International Ice Hockey Federation

Sweden prevails, 4-3

Sweden prevails, 4-3

Oskar Steen gets shootout winner vs. Russia

Published 15.08.2018 01:05 GMT-4 | Author Andrew Podnieks
Sweden prevails, 4-3
BUFFALO, NEW YORK - DECEMBER 31: Sweden's Elias Pettersson #14 with a scoring chance against Russia's Vladislav Sukhachyov #30 while fending off Dmitri Samorukov #25 during preliminary round action at the 2018 IIHF World Junior Championship. (Photo by Matt Zambonin/HHOF-IIHF Images)
Sweden will now play Slovakia in one quarter-finals while the Russians will have the tougher task of facing the Americans at 8pm on Tuesday night.

Steen and Linus Lindstrom scored in the shootout for Sweden while only Vitali Abramov scored for Russia.

That continues Sweden's extraordinary success in the preliminary round of the World Juniors. Their last loss was to the United States on December 31, 2006. Since that game, they have won ridiculous 44 games in a row (four in overtime) over the last eleven years.

Three times Sweden held a lead in the game, and three times the Russians rallied to tie the score.

"We played okay," offered Steen, assessing the team's play tonight. "It was an up and down game, but I think we deserved to win. I think we've played better and better in the last week, but I don't think we've played our best yet. We can do better."

"I think we played a pretty solid game all the way through," agreed Timothy Liljegren, one of Sweden's goalscorers. "We were playing against a Russian team that is really good offensively, so it feels good to get the win."

Sweden also had several great chances to put the game out of reach with a power play, including a lengthy five-on-three, but the Russian penalty killers were that little bit better and kept the score close.

Coach Valeri Bragin did what he could to win in regulation, pulling goalie Vladislav Sukhachyov in a 4-4 game in the final minute. Despite great pressure, the Swedes held their own to force overtime and ensure their first-place finish.

The first period was chaotic and chippy, to say the least. Sweden opened the scoring at 7:18 off the rush. Lias Andersson, stationed in front of the Russian goal, corralled a hard pass from Timothy Liljegren and beat Vladislav Sukhachyov with a quick backhand swipe. 

Sweden controlled play for a long stretch, but at 15:09 Russia finally evened the score. Dmitri Sokolov fired a hard shot from the slot, and this goal signalled the start of a frantic end to the period.

Liljegren made it 2-1 at 17:32 by being in the right place at the right time. Tim Soderlund made a nice play controlling the puck and walking out front, but Sukhachyov made a great glove save. The puck, however, squirted free, and Liljegren was there to pop it in for his first goal of the tournament.

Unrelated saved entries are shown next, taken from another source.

| compound | case | method | remark | number of broken back bonds in the cell |
|---|---|---|---|---|
| fluorinated TiO2(110) (rutile, rearranged, with terminal F and μ-F) + 3.5 adsorbed HF per nm² | surface area of 1.15 nm² per cell | r2SCAN+rVV10 | a rebuilt layer, which a real surface needn't reach; sensitive to the slab's thickness | 5 |
| MgO(100) slab with 11.4 HBr per nm² adsorbed on its originally bare surface | surface area of 1.41 nm² per cell | r2SCAN+rVV10 | a rebuilt layer, which a real surface needn't reach | 33 |
| hydroxylated α-Al2O3(0001) with 15.3 bridge-bonded OH per nm², in which 15.3 OH per nm² have been substituted by F | surface area of 1.37 nm² per cell | r2SCAN+rVV10 | - | 0.0 |
| H-covered Ir(111) at a coverage of 7.9 H atoms/nm², starting from the clean surface | surface area of 0.76 nm² per cell | r2SCAN+rVV10 | - | 0.0 |
| initially bare InP(110), after adsorbing 16.3 Cl per nm² | 1.47 nm² cell | r2SCAN+rVV10 | a rebuilt layer, which a real surface needn't reach | 16 |
| α-quartz SiO2(0001) with 9.7 geminal silanols per nm², after replacing 9.7 OH per nm² by F | surface area of 1.44 nm² per cell | r2SCAN+rVV10 | - | 0.0 |
| initially bare NiSi(010), in the setting Pnma, whose b is the shortest axis, after adsorbing 7.1 Br per nm² | 1.13 nm² cell | r2SCAN+rVV10 | a rebuilt layer, which a real surface needn't reach; the starting surface has a lower form | 4 |
| 4H-SiC(0001), with one H on each top Si atom, after adsorbing 12.2 O per nm² | surface area of 0.98 nm² per cell | r2SCAN+rVV10 | a rebuilt layer, which a real surface needn't reach; on the hexagonally stacked one of this polytype's two terraces | 48 |
| initially bare RuAl(110), after adsorbing 1.0 Cl per nm² | 1.00 nm² cell | r2SCAN+rVV10 | r2SCAN+rVV10's magnetism here may be an artefact | 0.0 |
| Si0.5Ge0.5(100)-(2×1), one H per dimer atom, with 3.3 H per nm² then replaced by Cl | surface area of 1.23 nm² per cell | r2SCAN+rVV10 | one random arrangement of the alloy | 0.0 |
| S-covered Al(111) at a coverage of 10.9 S atoms/nm², starting from the clean surface | surface area of 0.83 nm² per cell | r2SCAN+rVV10 | a rebuilt layer, which a real surface needn't reach | 45 |
| monolayer H-terminated Si(110) (one H per top Si atom) after uptake of a further 6.4 H atoms per nm² | surface area of 1.25 nm² per cell | r2SCAN+rVV10 | a rebuilt layer, which a real surface needn't reach | 6 |
| fluorinated rutile SnO2 (110) facet with 4.7 × 10¹⁴ terminal F/cm² and 4.7 × 10¹⁴ bridging F/cm², after replacement of 4.7 × 10¹⁴ O/cm² by 2 F each | surface area of 1.29 nm² per cell | r2SCAN+rVV10 | a rebuilt layer, which a real surface needn't reach; sensitive to the slab's thickness | 1 |
| HCl/m-ZrO2(-111) at a coverage of 1.5 HCl per nm², starting from the clean surface | surface area of 1.33 nm² per cell | r2SCAN+rVV10 | - | 0.0 |
| initially unpassivated TiN(100) with oxygen adsorbed to an areal density of 16.8 atoms/nm² | surface area of 0.71 nm² per cell | r2SCAN+rVV10 | a rebuilt layer, which a real surface needn't reach; the slab may be too thin | 32 |
| initially clean cubic TaN(100) after adsorption of 2.6 O atoms per nm² | surface area of 0.77 nm² per cell | r2SCAN+rVV10 | a rebuilt layer, which a real surface needn't reach; r2SCAN+rVV10's magnetism here may be an artefact; the starting surface has a lower form | 2 |
| initially bare wurtzite ZnO(10-10) after substituting 2 F for each of 0.7 O per nm² | surface area of 1.34 nm² per cell | r2SCAN+rVV10 | - | 0.0 |
| (0001)-oriented AlN with NH2 (θ = 0.75) and NH3 (θ = 0.25) on separate top Al atoms, after Br-for-NH2 substitution at an areal density of 3.0 × 10¹⁴ cm⁻² | surface area of 1.00 nm² per cell | r2SCAN+rVV10 | a rebuilt layer, which a real surface needn't reach; the polar slab has an unscreened field | 3 |
| bare m-HfO2(001) in a rearranged geometry after 1:2 exchange of oxygen for bromine at 2.8 O sites/nm² | surface area of 1.05 nm² per cell | r2SCAN+rVV10 | a rebuilt layer, which a real surface needn't reach | 4 |
| O-covered Cu(110) at a coverage of 8.4 O atoms/nm², starting from the clean surface | surface area of 0.72 nm² per cell | r2SCAN+rVV10 | a rebuilt layer, which a real surface needn't reach | 6 |
| diamond(100) slab with F surface coverage of 23.7 atoms per square nanometre, built from the bare (2×1) surface with symmetric dimers | surface area of 1.01 nm² per cell | r2SCAN+rVV10 | a rebuilt layer, which a real surface needn't reach; r2SCAN+rVV10's magnetism here may be an artefact | 18 |
| initially clean Ge(100)-p(2×2) with buckled dimers after adsorption of 3.1 Br atoms per nm² | surface area of 1.28 nm² per cell | r2SCAN+rVV10 | - | 0.0 |
| (0001)-oriented GaN with OH (θ = 0.75) and H2O (θ = 0.25) on separate top Ga atoms, after Cl-for-OH substitution at an areal density of 1.0 × 10¹⁴ cm⁻² | surface area of 1.05 nm² per cell | r2SCAN+rVV10 | the polar slab has an unscreened field; the starting surface has a lower form | 0.0 |
| (0001) surface of β-Si3N4 at initial F and NH coverages of 6.0 and 6.0 nm⁻², respectively, after substitution of 3 F for each of 2.0 N atoms per nm² | surface area of 1.50 nm² per cell | r2SCAN+rVV10 | a rebuilt layer, which a real surface needn't reach | 3 |
| a rearranged form of bare β-Ga2O3(010), after adsorbing 7.3 HBr per nm² | 1.37 nm² cell | r2SCAN+rVV10 | a rebuilt layer, which a real surface needn't reach | 15 |
| MoS2 nanosheet one layer thick, carrying 2.9 H adatoms per square nanometre | surface area of 1.40 nm² per cell | r2SCAN+rVV10 | - | 0.0 |
| H-covered Ni(111) at a coverage of 9.6 H atoms/nm², starting from the clean surface | surface area of 0.62 nm² per cell | r2SCAN+rVV10 | its electronic state is in doubt | 0.0 |
| S-covered Mo(100) at a coverage of 10.1 S atoms/nm², starting from the clean surface | surface area of 0.79 nm² per cell | r2SCAN+rVV10 | r2SCAN+rVV10's magnetism here may be an artefact | 0.0 |
| initially clean bixbyite In2O3(111) with 3.4 O atoms per nm² each replaced by 2 F | surface area of 1.78 nm² per cell | r2SCAN+rVV10 | a rebuilt layer, which a real surface needn't reach | 1 |
| initially bare W(110), after adsorbing 7.1 F per nm² | 0.85 nm² cell | r2SCAN+rVV10 | - | 0.0 |
| originally bare (010) face of alpha-MoO3 with 0.8 oxygen atoms removed per square nanometer and 2 F put in place of each | surface area of 1.29 nm² per cell | r2SCAN+rVV10 | the slab may be too thin | 0.0 |
| initially bare NiAl(110), after adsorbing 4.3 H per nm² | 0.92 nm² cell | r2SCAN+rVV10 | - | 0.0 |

"I think I had some chances in a couple of games before," he noted. "It just feels good to see the puck go in."

That lead lasted just 46 seconds, though, as Klim Kostin tied the game again. Linemate Georgi Ivanov just flipped a backhand towards the goal, and Kostin gave it some extra strength, beating Filip Gustavsson to the short side.

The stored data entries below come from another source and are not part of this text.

Computed values

crystal, symmetry, system, measured, functional, remark, result
Fe2Ag3Ge, #194, -, -, DFT (PBEsol), -, density 8.723 g/cm³; mean distance to the nearest neighbour 2.499 Å; lattice constant a 5.379 Å; lattice constant c 7.716 Å; mean distance from the Ag site to its 12 nearest neighbours 2.805 Å
Zr3Nb2Pt, Cmmm, -, -, DFT (r2SCAN), -, density 9.270 g/cm³; mean distance to the nearest neighbour 2.904 Å; lattice constant a 4.736 Å; lattice constant b 14.24 Å; lattice constant c 3.477 Å; mean distance from the Zr site to its first shell of neighbours 3.098 Å
Ge4SeF6, R3, -, -, r2SCAN+rVV10, -, density 4.202 g/cm³; mean distance to the nearest neighbour 1.952 Å; lattice constant a 8.369 Å; lattice constant c 9.451 Å; mean distance from the Se site to its 3 nearest neighbours 2.596 Å
VIn3O6, R3, spins alternating (10-10) planes, -, DFT (PBEsol), -, density 6.784 g/cm³; mean distance to the nearest neighbour 2.043 Å
Ti2NbMoCo4Al4, #8, -, -, DFT (r2SCAN), -, density 6.445 g/cm³; mean distance to the nearest neighbour 2.474 Å; lattice constant a 5.822 Å; lattice constant b 8.501 Å; lattice constant c 6.702 Å; β of the conventional cell 102.5 °
AlSH, #1, -, -, rev-vdW-DF2, -, density 1.738 g/cm³; mean distance to the nearest neighbour 1.797 Å; lattice constant a 3.564 Å; lattice constant b 3.564 Å; mean distance from the Al site to its 4 nearest neighbours 2.387 Å
GaAl4PAs4, #160, -, -, DFT (r2SCAN), -, density 3.777 g/cm³; mean distance to the nearest neighbour 2.429 Å; lattice constant a 3.984 Å; lattice constant c 48.78 Å; mean distance from the Ga site to its 4 nearest neighbours 2.449 Å
Cr4AlN3, #194, -, -, DFT (r2SCAN), -, density 5.475 g/cm³; mean distance to the nearest neighbour 2.116 Å; lattice constant a 2.922 Å; lattice constant c 22.73 Å; mean distance from the Cr site to its first shell of neighbours 2.065 Å
InScS2, #3, -, -, DFT (PBEsol), -, density 4.295 g/cm³; mean distance to the nearest neighbour 2.603 Å; lattice constant a 7.248 Å; lattice constant b 3.363 Å; lattice constant c 7.402 Å; β of the conventional cell 106.4 °
SrPdFeBi2, #22, -, -, DFT (PBEsol), -, density 8.917 g/cm³; mean distance to the nearest neighbour 2.860 Å; lattice constant a 6.478 Å; lattice constant b 6.488 Å; lattice constant c 11.84 Å; mean distance from the Bi site to its 4 nearest neighbours 2.674 Å
BeSe2, #205, at 2 GPa, -, DFT (PBEsol), -, density 5.634 g/cm³; mean distance to the nearest neighbour 2.391 Å; shortest distance from Be to another atom 2.425 Å
Cs2NaScCl6 double perovskite, #225, -1% biaxial strain in the (001) plane, -, hybrid DFT (HSE06), -, density 3.091 g/cm³; mean distance to the nearest neighbour 2.761 Å; shortest distance from Sc to its first shell of neighbours 2.485 Å; longest distance from Sc to its first shell of neighbours 2.498 Å; strain normal to the (001) plane 0.614 %
InSnP, #107, -, -, DFT (PBEsol), -, density 6.600 g/cm³; mean distance to the nearest neighbour 2.894 Å; lattice constant a 3.463 Å; lattice constant c 11.10 Å; mean distance from the P site to its 12 nearest neighbours 3.104 Å
Ca3In4Al2, #12, -, -, DFT (PBEsol), -, density 4.765 g/cm³; mean distance to the nearest neighbour 2.902 Å; lattice constant a 11.14 Å; lattice constant b 4.820 Å; lattice constant c 9.109 Å; β of the conventional cell 115.4 °
NbS2, #194, -, NbS2 (phase not stated): density = 4.4 g/cm³, r2SCAN+D3(BJ), -, density 4.555 g/cm³; mean distance to the nearest neighbour 2.470 Å; lattice constant a 3.349 Å; lattice constant c 23.58 Å; mean distance from the S site to its 3 nearest neighbours 2.470 Å
AsTaO4, #115, -, -, DFT (r2SCAN), -, density 7.999 g/cm³; mean distance to the nearest neighbour 2.018 Å; lattice constant a 3.513 Å; lattice constant c 5.381 Å; mean distance from the As site to its 4 nearest neighbours 2.075 Å
CaO6I2, C2/c, -, "CaO6I2 (lautarite, P21/c): density = 4.59 g/cm³ (293 K)", DFT (r2SCAN), -, density 4.568 g/cm³; mean distance to the nearest neighbour 1.892 Å; lattice constant a 11.89 Å; lattice constant b 7.881 Å; lattice constant c 7.592 Å; β of the conventional cell 127.2 °
YTaN2O, #46, -, -, DFT (PBEsol), -, density 8.519 g/cm³; mean distance to the nearest neighbour 2.072 Å; lattice constant a 7.770 Å; lattice constant b 5.586 Å; lattice constant c 5.638 Å; shortest distance from Ta to another atom 2.005 Å
MgNi2O3, #15, -, -, hybrid DFT (HSE06), not the ground state, density 5.706 g/cm³; mean distance to the nearest neighbour 2.089 Å; lattice constant a 5.123 Å; lattice constant b 8.894 Å; lattice constant c 5.140 Å; β of the conventional cell 109.4 °
PbTa2O6, P4/mmm, -, -, hybrid DFT (HSE06), -, density 8.897 g/cm³; mean distance to the nearest neighbour 2.051 Å; lattice constant a 3.940 Å; lattice constant c 7.995 Å; mean distance from the Pb site to its 12 nearest neighbours 2.758 Å
Pb3ZnSTe3, #160, -, -, DFT (PBEsol), -, density 6.496 g/cm³; mean distance to the nearest neighbour 2.639 Å; lattice constant a 8.604 Å; lattice constant c 13.18 Å; mean distance from the Pb site to its 4 nearest neighbours 3.045 Å
BaNa2GeSSe3, Cmm2, -, -, hybrid DFT (HSE06), -, density 3.986 g/cm³; mean distance to the nearest neighbour 2.553 Å; lattice constant a 10.01 Å; lattice constant b 10.84 Å; lattice constant c 8.060 Å
FeSe2, #12, -, "FeSe2 (ferroselite, Pnnm): density = 7.134 g/cm³ (298 K, X-ray cell volume)", DFT (r2SCAN), -, density 6.931 g/cm³; mean distance to the nearest neighbour 2.354 Å; lattice constant a 17.69 Å; lattice constant b 3.598 Å; lattice constant c 4.861 Å; β of the conventional cell 96.62 °
Pb2HgO2Cl2, #12, -, -, DFT (r2SCAN), -, density 7.644 g/cm³; mean distance to the nearest neighbour 2.427 Å; lattice constant a 11.90 Å; lattice constant b 3.928 Å; lattice constant c 7.977 Å; β of the conventional cell 123.2 °
Ta3Zr3VBi2, #189, -, -, DFT (r2SCAN), -, density 11.39 g/cm³; mean distance to the nearest neighbour 2.811 Å; lattice constant a 7.759 Å; lattice constant c 3.596 Å; mean distance from the Ta site to its 2 nearest neighbours 2.587 Å
WNi2Si2, #139, -, -, DFT (r2SCAN), -, density 9.693 g/cm³; mean distance to the nearest neighbour 2.325 Å; lattice constant a 3.451 Å; lattice constant c 10.28 Å; mean distance from the W site to its 16 nearest neighbours 2.898 Å
LiVC2O6, #148, -, -, DFT (r2SCAN), -, density 3.218 g/cm³; mean distance to the nearest neighbour 1.446 Å; lattice constant a 4.618 Å; lattice constant c 14.91 Å; mean distance from the V site to its 6 nearest neighbours 2.023 Å
MgPdNiIn, #216, -, -, DFT (r2SCAN), -, density 8.110 g/cm³; mean distance to the nearest neighbour 2.725 Å; lattice constant a 6.293 Å; mean distance from the Pd site to its 8 nearest neighbours 2.725 Å
Na2HgGeS4, #121, -, -, DFT (r2SCAN), -, density 3.695 g/cm³; mean distance to the nearest neighbour 2.391 Å; lattice constant a 5.602 Å; lattice constant c 12.81 Å; mean distance from the Na site to its 4 nearest neighbours 2.710 Å
W2HfS5Te, #8, -, -, HSE06+D3, -, density 7.350 g/cm³; mean distance to the nearest neighbour 2.445 Å; lattice constant a 16.14 Å; lattice constant b 3.308 Å; lattice constant c 7.690 Å; β of the conventional cell 113.3 °
Na2ScSbSe4, #10, -, -, DFT (PBEsol), -, density 4.577 g/cm³; mean distance to the nearest neighbour 2.805 Å; lattice constant a 6.990 Å; lattice constant b 3.986 Å; lattice constant c 7.251 Å; β of the conventional cell 108.3 °
Hg2Zn5O7, #119, -, -, DFT (PBEsol), -, density 7.582 g/cm³; mean distance to the nearest neighbour 2.027 Å; lattice constant a 3.271 Å; lattice constant c 34.40 Å; mean distance from the O site to its 4 nearest neighbours 2.051 Å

At the end of the period, the Swedes had a two-man advantage for 1:57 that carried over to the second, but they weren’t able to convert. Then, before those penalties expired, the Russians were called for another minor. Yet, with all this power-play time, the Swedes fired blanks.

Ditto for the Russians who had a power play of their own a bit later. The period was exciting and physical, but it provided no goals.

Just as the third looked like it woudl be scoreless and produce an overtime, the fireworks started again. Suckhachyov made a glove save, this off a high shot from Axel Jonsson Fjallby, but again it popped out and dropped in the crease. Glenn Gustafsson merely tapped it in at 14:21 to give Sweden its third lead of the night.

But as with the other leads, this didn't last. Less than two minutes later, Alexei Polodyan got a rebound left by Gustavsson, making no mistake with the chance and tying the game, 3-3.

The overtime was cautious, dominated by Sweden's possession without creating many shots, leaving the result to be decided by the shootout.

"I think we have a really good group here," Liljegren added. "We have a lot of fun outside the rink. I have a good feeling about this team. Hopefully we can get a medal."